EXERCISE OBJECTIVE> Even the shortest line counts, so transcribe all the data exactly.

BEGIN DATASET RECORDS

Simulation summary

Crystal & Space group & Case & experiment & Functional & Remark & Result \\
\hline
vulcanite CuTe & Pmmn & +1.5% biaxial strain in the (001) plane & CuTe (Pmmn): a = 3.155, b = 4.092, c = 6.956 Å (diffraction, on the paper's own axes); unstrained CuTe (vulcanite, Pmmn): density = 7.1 g/cm³ (calculated from unit cell, X-ray) & r2SCAN+D3(BJ) & - & length of lattice vector a 3.253 Å; lattice constant b 4.034 Å; lattice parameter c 6.939 Å; mass per unit volume 6.973 g/cm3; mean distance to the closest neighbouring atom 2.591 Å; d_min(Te–first shell) 2.591 Å \\
Hf₆PtAl₂ & P6̄2m & under 6 GPa & - & PET-MAD-S 1.6 (machine-learned potential) & - & minimum optical phonon frequency ω_min at the Γ point (imaginary modes negative) 84.93 cm^-1 \\
CaCdAsH & P6₃mc & uniaxial strain ε = +1% along [112̄0] & - & MACE-MPA-0 (machine-learned potential) & - & elastic strain energy 0.430 meV per atom; σ (uniaxial, tension positive) 0.673 GPa \\
L10 VIr & P4/mmm & +1.8% shear strain between [110] and [001] & - & MACE-MPA-0 (machine-learned potential) & without LO-TO splitting & highest-frequency Γ mode without LO–TO splitting 219 cm^-1 \\
Ni₂Al₃ & I4/mmm & - & - & DFT-HSE06 & - & calculated Eg 0.0 eV \\
ordered Hg₀.₂₅Cd₀.₇₅Te & Amm2 & - & - & DFT-PBEsol & - & minimum optical phonon frequency ω_min at the Γ point (imaginary modes negative) 21.55 cm^-1; directionally averaged lattice thermal conductivity κL at 300 K 2.277 W m⁻¹ K⁻¹; direction-averaged lattice contribution to the thermal conductivity at 300 K with every element isotopically pure 2.293 W m⁻¹ K⁻¹ \\
In₂AlAsSb₂ & P3m1 & - & - & DFT-PBEsol & without LO-TO splitting & highest-frequency Γ mode without LO–TO splitting 335 cm^-1 \\
ZrCu₂Ga₂ & I4/mmm & - & - & DFT-PBEsol & - & average volume per atom 15 Å³ per atom \\
LiTiPtGa & F-43m & - & - & MACE-MPA-0 (machine-learned potential) & - & ΔEf -0.8 eV/atom \\
Al₂IClBr₄ & P1 & - & - & HSE06+D3(BJ) & - & electron effective mass m* 0.76 m_0 \\
Cu₂CdSiS₃Se & Cm & - & - & DFT-r2SCAN & - & hole effective mass (harmonic mean over directions) 0.537 m_0 \\
YScN₂ & C2/m & - & - & DFT-r2SCAN & - & length of lattice vector a 17.29 Å; lattice constant b 3.331 Å; lattice parameter c 5.784 Å; mass per unit volume 5.136 g/cm3; mean distance to the closest neighbouring atom 2.309 Å; conventional-cell β 109.5 degrees \\
Be₂CdZnTe₄ & P3m1 & - & - & HISS+SOC & - & Debye temperature (elastic) 248.2 K \\
Cd₃Hg₃Se₅Te & P3m1 & - & - & optB88-vdW & doubtful: it includes the strain energy of another functional's geometry & ΔEf -0.3 eV/atom \\
RuCu₂Al₃ & P4/mmm & - & - & DFT-r2SCAN & - & ρλ along the c-axis 23.20 10⁻¹⁶ Ω m² \\
ordered Zr₀.₅Ti₁.₅N & Imma & - & - & DFT-PBEsol & without LO-TO splitting & highest-frequency Γ mode without LO–TO splitting 637 cm^-1 \\
Ga₆P₂As₃Sb & P4̄m2 & under biaxial strain of +3% in the (001) plane, other dimensions fixed & - & SevenNet-0 (machine-learned potential) & - & elastic strain energy 16.40 meV per atom; half-trace of the in-plane stress tensor (compression negative) 3.468 GPa \\
KZnAuSe₂ & Cmme & - & - & DFT-HSE06 & doubtful & hole effective mass (harmonic mean over directions) 0.407 m_0 \\
Sr₃YAl₈ & P3m1 & with the lattice vectors of Ca₃YAl₈ & - & DFT-PBEsol & - & intrinsic resistivity at 300 K 28 uOhm cm \\
LiS₈ & C2/m & - & - & rVV10 & - & mass per unit volume 2.268 g/cm3; mean distance to the closest neighbouring atom 1.997 Å; length of lattice vector a 10.36 Å; lattice constant b 7.758 Å; lattice parameter c 5.235 Å; conventional-cell β 113.5 degrees \\
blue gold (AuIn₂) & - & +1% (110) biaxial strain & - & r2SCAN+SOC & - & electronic DOS in a window of about ±0.2 eV centered on the Fermi energy 0.331 states/eV per atom; average Fermi velocity 11.42 10⁵ m/s; elastic strain energy 0.819 meV per atom; half-trace of the in-plane stress tensor (compression negative) 0.864 GPa \\
Al3GaP2As2 & Amm2 & +1.6% uniaxial strain along [100] & - & r2SCAN+D3(BJ) & - & elastic strain energy 2.173 meV per atom; σ (uniaxial, tension positive) 2.022 GPa \\
Sc₂AlC & P6₃/mmc & - & - & r2SCAN+rVV10 & - & ΔEf -0.6 eV/atom \\
Cu₂Sn₂AsBiSb₂ & C2 & - & - & DFT-HSE06 & doubtful: it includes the strain energy of another functional's geometry & ΔEf 0.0 eV/atom \\
Mg₂ZnHg₃Se₃Te₃ & Cm & - & - & DFT-r2SCAN & - & average volume per atom 30 Å³ per atom \\
MoGeO2 & C2/m & -2% biaxial strain in the (010) plane & - & DFT (LDA) & - & electronic DOS in a window of about ±0.2 eV centered on the Fermi energy 0.340 states/eV per atom; average Fermi velocity 6.154 10⁵ m/s; half-trace of the in-plane stress tensor (compression negative) -7.760 GPa \\
AgCd₂InS₄ & I4̄2m & - & - & DFT-r2SCAN & without LO-TO splitting & highest-frequency Γ mode without LO–TO splitting 313 cm^-1 \\
sodium lanthanum oxide (NaLaO₂) & R3m & - & - & TASK & - & calculated lowest direct band-gap energy E_dir 5.661 eV \\
Zr₂Ir & I4/mmm & - & - & PET-MAD-S 1.6 (machine-learned potential) & - & minimum optical phonon frequency ω_min at the Γ point (imaginary modes negative) 121.3 cm^-1 \\
La₂NiPtSi₂ & Pc & - & - & DFT-HSE06 & - & electronic DOS in a window of about ±0.4 eV centered on the Fermi energy 0.525 states/eV per atom; frequency of the highest optical mode at Γ in the computed cell 319.1 cm^-1; excess enthalpy over a mechanical mixture of I41md LaNiSi and I41md LaPtSi 1.613 meV per atom \\
AuPt & Pmmn & - & - & DFT-r2SCAN & - & mass per unit volume 19.87 g/cm3; mean distance to the closest neighbouring atom 2.807 Å; length of lattice vector a 2.832 Å; lattice constant b 3.944 Å; lattice parameter c 5.865 Å; mean Pt-site bond distance (CN = 11) 2.823 Å \\
ZnHg₄S₄Te & I4̄ & - & - & rSCAN & doubtful: it includes the strain energy of another functional's geometry & ΔEf -0.3 eV/atom \\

END DATASET RECORDS

SOLUTION TO THE PROBLEM>
Simulation summary

Crystal & Space group & Case & experiment & Functional & Remark & Result \\
\hline
vulcanite CuTe & Pmmn & +1.5% biaxial strain in the (001) plane & CuTe (Pmmn): a = 3.155, b = 4.092, c = 6.956 Å (diffraction, on the paper's own axes); unstrained CuTe (vulcanite, Pmmn): density = 7.1 g/cm³ (calculated from unit cell, X-ray) & r2SCAN+D3(BJ) & - & length of lattice vector a 3.253 Å; lattice constant b 4.034 Å; lattice parameter c 6.939 Å; mass per unit volume 6.973 g/cm3; mean distance to the closest neighbouring atom 2.591 Å; d_min(Te–first shell) 2.591 Å \\
Hf₆PtAl₂ & P6̄2m & under 6 GPa & - & PET-MAD-S 1.6 (machine-learned potential) & - & minimum optical phonon frequency ω_min at the Γ point (imaginary modes negative) 84.93 cm^-1 \\
CaCdAsH & P6₃mc & uniaxial strain ε = +1% along [112̄0] & - & MACE-MPA-0 (machine-learned potential) & - & elastic strain energy 0.430 meV per atom; σ (uniaxial, tension positive) 0.673 GPa \\
L10 VIr & P4/mmm & +1.8% shear strain between [110] and [001] & - & MACE-MPA-0 (machine-learned potential) & without LO-TO splitting & highest-frequency Γ mode without LO–TO splitting 219 cm^-1 \\
Ni₂Al₃ & I4/mmm & - & - & DFT-HSE06 & - & calculated Eg 0.0 eV \\
ordered Hg₀.₂₅Cd₀.₇₅Te & Amm2 & - & - & DFT-PBEsol & - & minimum optical phonon frequency ω_min at the Γ point (imaginary modes negative) 21.55 cm^-1; directionally averaged lattice thermal conductivity κL at 300 K 2.277 W m⁻¹ K⁻¹; direction-averaged lattice contribution to the thermal conductivity at 300 K with every element isotopically pure 2.293 W m⁻¹ K⁻¹ \\
In₂AlAsSb₂ & P3m1 & - & - & DFT-PBEsol & without LO-TO splitting & highest-frequency Γ mode without LO–TO splitting 335 cm^-1 \\
ZrCu₂Ga₂ & I4/mmm & - & - & DFT-PBEsol & - & average volume per atom 15 Å³ per atom \\
LiTiPtGa & F-43m & - & - & MACE-MPA-0 (machine-learned potential) & - & ΔEf -0.8 eV/atom \\
Al₂IClBr₄ & P1 & - & - & HSE06+D3(BJ) & - & electron effective mass m* 0.76 m_0 \\
Cu₂CdSiS₃Se & Cm & - & - & DFT-r2SCAN & - & hole effective mass (harmonic mean over directions) 0.537 m_0 \\
YScN₂ & C2/m & - & - & DFT-r2SCAN & - & length of lattice vector a 17.29 Å; lattice constant b 3.331 Å; lattice parameter c 5.784 Å; mass per unit volume 5.136 g/cm3; mean distance to the closest neighbouring atom 2.309 Å; conventional-cell β 109.5 degrees \\
Be₂CdZnTe₄ & P3m1 & - & - & HISS+SOC & - & Debye temperature (elastic) 248.2 K \\
Cd₃Hg₃Se₅Te & P3m1 & - & - & optB88-vdW & doubtful: it includes the strain energy of another functional's geometry & ΔEf -0.3 eV/atom \\
RuCu₂Al₃ & P4/mmm & - & - & DFT-r2SCAN & - & ρλ along the c-axis 23.20 10⁻¹⁶ Ω m² \\
ordered Zr₀.₅Ti₁.₅N & Imma & - & - & DFT-PBEsol & without LO-TO splitting & highest-frequency Γ mode without LO–TO splitting 637 cm^-1 \\
Ga₆P₂As₃Sb & P4̄m2 & under biaxial strain of +3% in the (001) plane, other dimensions fixed & - & SevenNet-0 (machine-learned potential) & - & elastic strain energy 16.40 meV per atom; half-trace of the in-plane stress tensor (compression negative) 3.468 GPa \\
KZnAuSe₂ & Cmme & - & - & DFT-HSE06 & doubtful & hole effective mass (harmonic mean over directions) 0.407 m_0 \\
Sr₃YAl₈ & P3m1 & with the lattice vectors of Ca₃YAl₈ & - & DFT-PBEsol & - & intrinsic resistivity at 300 K 28 uOhm cm \\
LiS₈ & C2/m & - & - & rVV10 & - & mass per unit volume 2.268 g/cm3; mean distance to the closest neighbouring atom 1.997 Å; length of lattice vector a 10.36 Å; lattice constant b 7.758 Å; lattice parameter c 5.235 Å; conventional-cell β 113.5 degrees \\
blue gold (AuIn₂) & - & +1% (110) biaxial strain & - & r2SCAN+SOC & - & electronic DOS in a window of about ±0.2 eV centered on the Fermi energy 0.331 states/eV per atom; average Fermi velocity 11.42 10⁵ m/s; elastic strain energy 0.819 meV per atom; half-trace of the in-plane stress tensor (compression negative) 0.864 GPa \\
Al3GaP2As2 & Amm2 & +1.6% uniaxial strain along [100] & - & r2SCAN+D3(BJ) & - & elastic strain energy 2.173 meV per atom; σ (uniaxial, tension positive) 2.022 GPa \\
Sc₂AlC & P6₃/mmc & - & - & r2SCAN+rVV10 & - & ΔEf -0.6 eV/atom \\
Cu₂Sn₂AsBiSb₂ & C2 & - & - & DFT-HSE06 & doubtful: it includes the strain energy of another functional's geometry & ΔEf 0.0 eV/atom \\
Mg₂ZnHg₃Se₃Te₃ & Cm & - & - & DFT-r2SCAN & - & average volume per atom 30 Å³ per atom \\
MoGeO2 & C2/m & -2% biaxial strain in the (010) plane & - & DFT (LDA) & - & electronic DOS in a window of about ±0.2 eV centered on the Fermi energy 0.340 states/eV per atom; average Fermi velocity 6.154 10⁵ m/s; half-trace of the in-plane stress tensor (compression negative) -7.760 GPa \\
AgCd₂InS₄ & I4̄2m & - & - & DFT-r2SCAN & without LO-TO splitting & highest-frequency Γ mode without LO–TO splitting 313 cm^-1 \\
sodium lanthanum oxide (NaLaO₂) & R3m & - & - & TASK & - & calculated lowest direct band-gap energy E_dir 5.661 eV \\
Zr₂Ir & I4/mmm & - & - & PET-MAD-S 1.6 (machine-learned potential) & - & minimum optical phonon frequency ω_min at the Γ point (imaginary modes negative) 121.3 cm^-1 \\
La₂NiPtSi₂ & Pc & - & - & DFT-HSE06 & - & electronic DOS in a window of about ±0.4 eV centered on the Fermi energy 0.525 states/eV per atom; frequency of the highest optical mode at Γ in the computed cell 319.1 cm^-1; excess enthalpy over a mechanical mixture of I41md LaNiSi and I41md LaPtSi 1.613 meV per atom \\
AuPt & Pmmn & - & - & DFT-r2SCAN & - & mass per unit volume 19.87 g/cm3; mean distance to the closest neighbouring atom 2.807 Å; length of lattice vector a 2.832 Å; lattice constant b 3.944 Å; lattice parameter c 5.865 Å; mean Pt-site bond distance (CN = 11) 2.823 Å \\
ZnHg₄S₄Te & I4̄ & - & - & rSCAN & doubtful: it includes the strain energy of another functional's geometry & ΔEf -0.3 eV/atom \\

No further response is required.